KNOWING WHEN IT'S DONE: The grains will unfurl and expand to about three times their size.
TIP: Toast quinoa in a dry (no oil or butter) pot before adding water; we’ve found that toasting it in fat gives the grain a slightly bitter flavor.
TRY IT IN: Quinoa Salad with Red Bell Pepper and Cilantro
A favorite ingredient in Tuscan cuisine, these hulled whole-wheat kernels boast a sweet, nutty flavor and a chewy bite. In Italy, the grain is available in three sizes—farro piccolo, farro medio, and farro grande—but the midsize type is most common in the United States.
KNOWING WHEN IT'S DONE: The grains will be tender but have a slight chew, similar to al dente pasta.
TIP: Although we usually turn to the absorption method for quicker-cooking grains, farro takes better to the pasta method because the abundance of water cooks the grains more evenly.
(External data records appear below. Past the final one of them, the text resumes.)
Surrogate-model predictions

Q: What does ML-estimated r2SCAN+rVV10 give for K(110) on OsB2(210) (ruthenium diboride structure) (remark: this method has passed no lab check, and failed one on pairs that react)?
A: The work of separation W_sep is 1.35 J/m2.

Q: What does ML-estimated r2SCAN+rVV10 give for the IrO₂ (101)/Ce (111) interface (remark: this method has passed no lab check, and failed one on pairs that react)?
A: The work of separation W_sep is 5.58 J/m2.

Task: estimate the ML-estimated r2SCAN+rVV10 result for the SnO2-terminated BaSnO₃ (001)/Cd (0001) interface (remark: this method failed a lab check: a work of adhesion's change between two substrates).
Answer: work of separation W_sep 1.03 J/m2

Q: What does ML-estimated r2SCAN+rVV10 give for the Li (110) (Im3̄m)/Mo₃Si (110) (Pm3̄n) interface?
A: The work of separation W_sep is 2.5 J/m2.

Task: estimate the ML-estimated r2SCAN+rVV10 result for the ZnRh₂O₄ (111) (Fd3̄m)/InS (101) (Pnnm) interface.
Answer: work of separation W_sep 2.07 J/m2

Task: estimate the ML-estimated r2SCAN+rVV10 result for the HfSi (110) (Pnma)/NbRh₃ (100) (Pm3̄m) interface.
Answer: work of separation W_sep 4.24 J/m2

Task: estimate the ML-estimated r2SCAN+rVV10 result for the Hf₂Ge (112) (I4/mcm)/Nb₂AlC (0001) (P6₃/mmc) interface.
Answer: work of separation W_sep 4.4 J/m2

Task: estimate the ML-estimated r2SCAN+rVV10 result for the Y₂C₃ (110) (I4̄3d)/PdGa (100) (P2₁3) interface.
Answer: work of separation W_sep 2.3 J/m2

Task: estimate the ML-estimated r2SCAN+rVV10 result for the YPd₃ (110) (Pm3̄m)/LaCu₂ (101̄1) (P6/mmm) interface.
Answer: work of separation W_sep 3.32 J/m2

Task: estimate the ML-estimated r2SCAN+rVV10 result for I4/mmm Ba2ZrO4(001) on P-3m1 MgI2(0001).
Answer: work of separation W_sep 0.23 J/m2

Task: estimate the ML-estimated r2SCAN+rVV10 result for I4/mcm Ir3Si(001) on P6/mmm BaAg5(11-21).
Answer: work of separation W_sep 2.87 J/m2

Task: estimate the ML-estimated r2SCAN+rVV10 result for the Ti₂AlC (0001) (P6₃/mmc)/Os (101̄0) (P6₃/mmc) interface.
Answer: work of separation W_sep 5.88 J/m2

Q: What does ML-estimated r2SCAN+rVV10 give for the Ag (100) (Fm3̄m)/W (111) (Im3̄m) interface?
A: The work of separation W_sep is 2.87 J/m2.

Task: estimate the ML-estimated r2SCAN+rVV10 result for the Ti₂AlC (0001) (P6₃/mmc)/Ir₂Si (001) (Pnma) interface.
Answer: work of separation W_sep 5.37 J/m2

Q: What does ML-estimated r2SCAN+rVV10 give for P63/mmc Mg(10-10) on Pm-3m VIr3(111)?
A: The work of separation W_sep is 3.18 J/m2.

Q: What does ML-estimated r2SCAN+rVV10 give for P-3m1 CaMg2Bi2(0001) on Pnma CaZrO3(010)?
A: The work of separation W_sep is 1.26 J/m2.

Task: estimate the ML-estimated r2SCAN+rVV10 result for the NbSi₂ (0001)/Cr (110) interface (remark: this method has passed no lab check, and failed one on pairs that react).
Answer: work of separation W_sep 4.41 J/m2

Task: estimate the ML-estimated r2SCAN+rVV10 result for the ZrMo₂ (111) (Fd3̄m)/Rh (100) (Fm3̄m) interface.
Answer: work of separation W_sep 5.99 J/m2

Task: estimate the ML-estimated r2SCAN+rVV10 result for the RuO₂ (101) (P4₂/mnm)/Ni (110) (Fm3̄m) interface.
Answer: work of separation W_sep 2.56 J/m2

Task: estimate the ML-estimated r2SCAN+rVV10 result for the Cr₅B₃ (101) (I4/mcm)/MoP₂ (021) (Cmc2₁) interface.
Answer: work of separation W_sep 3.66 J/m2

Q: What does ML-estimated r2SCAN+rVV10 give for the Ti₃Se₄ (101̄0) (P6₃/m)/K₂SnCl₆ (110) (Fm3̄m) interface (remark: this method failed a lab check: work of separation)?
A: The work of separation W_sep is 1.31 J/m2.

Task: estimate the ML-estimated r2SCAN+rVV10 result for the NiTe₂ (0001) (P3̄m1)/TiSi₂ (021) (Cmcm) interface.
Answer: work of separation W_sep 1 J/m2

Q: What does ML-estimated r2SCAN+rVV10 give for Mo(110) on MoSi2(001) (molybdenum disilicide structure) (remark: this method has passed no lab check, and failed one on pairs that react)?
A: The work of separation W_sep is 4.68 J/m2.

Task: estimate the ML-estimated r2SCAN+rVV10 result for the KInTe₂ (100) (I4/mcm)/Si₃N₄ (101̄0) (P6₃/m) interface.
Answer: work of separation W_sep 0.73 J/m2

Estimated by a model fitted to DFT

crystal & method & remark & result \\
\hline
I-43m Li3NbO4(110) on R-3m NaInSe2(11-20) & surrogate r2SCAN+rVV10 & - & work per unit area to separate the interface into two free surfaces 0.71 J/m2 \\
Fm-3m NbN(100) on I4/mcm SrS2(001) & surrogate r2SCAN+rVV10 & this method failed a lab check: work of separation & work per unit area to separate the interface into two free surfaces 2.02 J/m2 \\
Ti5Si4 (100)/BiPO4 (0001) & surrogate r2SCAN+rVV10 & this method failed a lab check: work of separation & work per unit area to separate the interface into two free surfaces 2.49 J/m2 \\
Be (0001) on LaScO3 (001) (orthorhombic perovskite type) & surrogate r2SCAN+rVV10 & this method failed a lab check: a work of adhesion's change between two substrates & reversible work per unit area to separate the interface into two free surfaces 1.33 J/m2 \\
InP (100)/As2O5 (100) & surrogate r2SCAN+rVV10 & - & work per unit area to separate the interface into two free surfaces 2.24 J/m2 \\
P6322 BaAl2O4(10-10) on P42/mnm FeGa3(111) & surrogate r2SCAN+rVV10 & - & work per unit area to separate the interface into two free surfaces 1.28 J/m2 \\
Rh(111) on Ta2O5(100) (B-type pentoxide structure) & surrogate r2SCAN+rVV10 & this method failed a lab check: a work of adhesion's change between two substrates & reversible work per unit area to separate the interface into two free surfaces 1.25 J/m2 \\
V3Sn (100)/Ir (111) & surrogate r2SCAN+rVV10 & - & work per unit area to separate the interface into two free surfaces 4.77 J/m2 \\
Pnma CaZrO3(100) on Fd-3m Mg2GeO4(110) & surrogate r2SCAN+rVV10 & - & work per unit area to separate the interface into two free surfaces 3.1 J/m2 \\
P63/mmc PdTe(0001) on C2/m CuAl(001) & surrogate r2SCAN+rVV10 & - & work per unit area to separate the interface into two free surfaces 2.89 J/m2 \\
Ta2C (10-10)/NbB2 (0001) & surrogate r2SCAN+rVV10 & - & work per unit area to separate the interface into two free surfaces 5.85 J/m2 \\
Mo3Al2C (100)/BaS3 (001) & surrogate r2SCAN+rVV10 & this method failed a lab check: work of separation & work per unit area to separate the interface into two free surfaces 2.7 J/m2 \\
B6O (10-11)/TbVO4 (110) & surrogate r2SCAN+rVV10 & - & work per unit area to separate the interface into two free surfaces 2.15 J/m2 \\
fcc Co (100)/KPrS2 (10-14) & surrogate r2SCAN+rVV10 & this method failed a lab check: work of separation & work per unit area to separate the interface into two free surfaces 1.24 J/m2 \\
ScAl3 (100)/Ge3N4 (10-10) & surrogate r2SCAN+rVV10 & this method failed a lab check: work of separation & work per unit area to separate the interface into two free surfaces 2.64 J/m2 \\
Nb (110) on Si-terminated W5Si3 (110) (W5Si3 type) & surrogate r2SCAN+rVV10 & this method has passed no lab check, and failed one on pairs that react & reversible work per unit area to separate the interface into two free surfaces 4.18 J/m2 \\
Rh(001) on LaAlO3(11−20) (rhombohedral perovskite structure) & surrogate r2SCAN+rVV10 & this method failed a lab check: a work of adhesion's change between two substrates & reversible work per unit area to separate the interface into two free surfaces 1.73 J/m2 \\
Nb (110) on SrF2 (110) (fluorite type) & surrogate r2SCAN+rVV10 & this method failed a lab check: a work of adhesion's change between two substrates & reversible work per unit area to separate the interface into two free surfaces 0.67 J/m2 \\
YH2 (111)/Ca2Pt3O8 (0001) & surrogate r2SCAN+rVV10 & this method failed a lab check: work of separation & work per unit area to separate the interface into two free surfaces 4.19 J/m2 \\
Rh (110)/rhombohedral LaAlO3 (0001) & surrogate r2SCAN+rVV10 & this method failed a lab check: work of separation & work per unit area to separate the interface into two free surfaces 1.17 J/m2 \\
Mg (0001)/LaRu2 (110) & surrogate r2SCAN+rVV10 & - & work per unit area to separate the interface into two free surfaces 2.37 J/m2 \\
ThN (100)/IrGe (001) & surrogate r2SCAN+rVV10 & - & work per unit area to separate the interface into two free surfaces 2.71 J/m2 \\
I4/mmm WSi2(110) on P63/mmc Zr(10-11) & surrogate r2SCAN+rVV10 & - & work per unit area to separate the interface into two free surfaces 4.14 J/m2 \\
Pm-3m Ni3Ge(110) on R-3c Ni3C(01-12) & surrogate r2SCAN+rVV10 & - & work per unit area to separate the interface into two free surfaces 4.53 J/m2 \\
Se (10-10)/CeO2 (110) & surrogate r2SCAN+rVV10 & - & work per unit area to separate the interface into two free surfaces 0.42 J/m2 \\
CsPbF3 (110)/AgCl (110) & surrogate r2SCAN+rVV10 & - & work per unit area to separate the interface into two free surfaces 0.46 J/m2 \\
Mo2C (101)/MgTe2O5 (010) & surrogate r2SCAN+rVV10 & this method failed a lab check: work of separation & work per unit area to separate the interface into two free surfaces 2.22 J/m2 \\
HfSi (210)/ZrGe (010) & surrogate r2SCAN+rVV10 & - & work per unit area to separate the interface into two free surfaces 2.72 J/m2 \\
Fm-3m TaN(100) on R3m GeTe(11-20) & surrogate r2SCAN+rVV10 & this method failed a lab check: work of separation & work per unit area to separate the interface into two free surfaces 1.17 J/m2 \\
AgMg (110) on LaScO3 (010) (orthorhombic perovskite type) & surrogate r2SCAN+rVV10 & this method failed a lab check: a work of adhesion's change between two substrates & reversible work per unit area to separate the interface into two free surfaces 1.55 J/m2 \\
Ni (111) on YAlO3 (001) (orthorhombic perovskite type) & surrogate r2SCAN+rVV10 & this method failed a lab check: a work of adhesion's change between two substrates & reversible work per unit area to separate the interface into two free surfaces 1.63 J/m2 \\
Mo5Si3 (101)/InBO3 (10-11) & surrogate r2SCAN+rVV10 & this method failed a lab check: work of separation & work per unit area to separate the interface into two free surfaces 2.18 J/m2 \\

TRY IT IN: Farro with Mushrooms and Thyme
These are not berries at all but whole, husked wheat kernels with a rich, earthy flavor and firm chew. Because they’re unprocessed, they remain firm, smooth, and distinct when cooked, which makes them great for salads.
KNOWING WHEN IT'S DONE: The grains will be softened but still quite chewy, smooth, and separate.
TIP: Though not typically done when boiling grains, we toast wheat berries in oil before adding them to the water, which brings out their nutty flavor.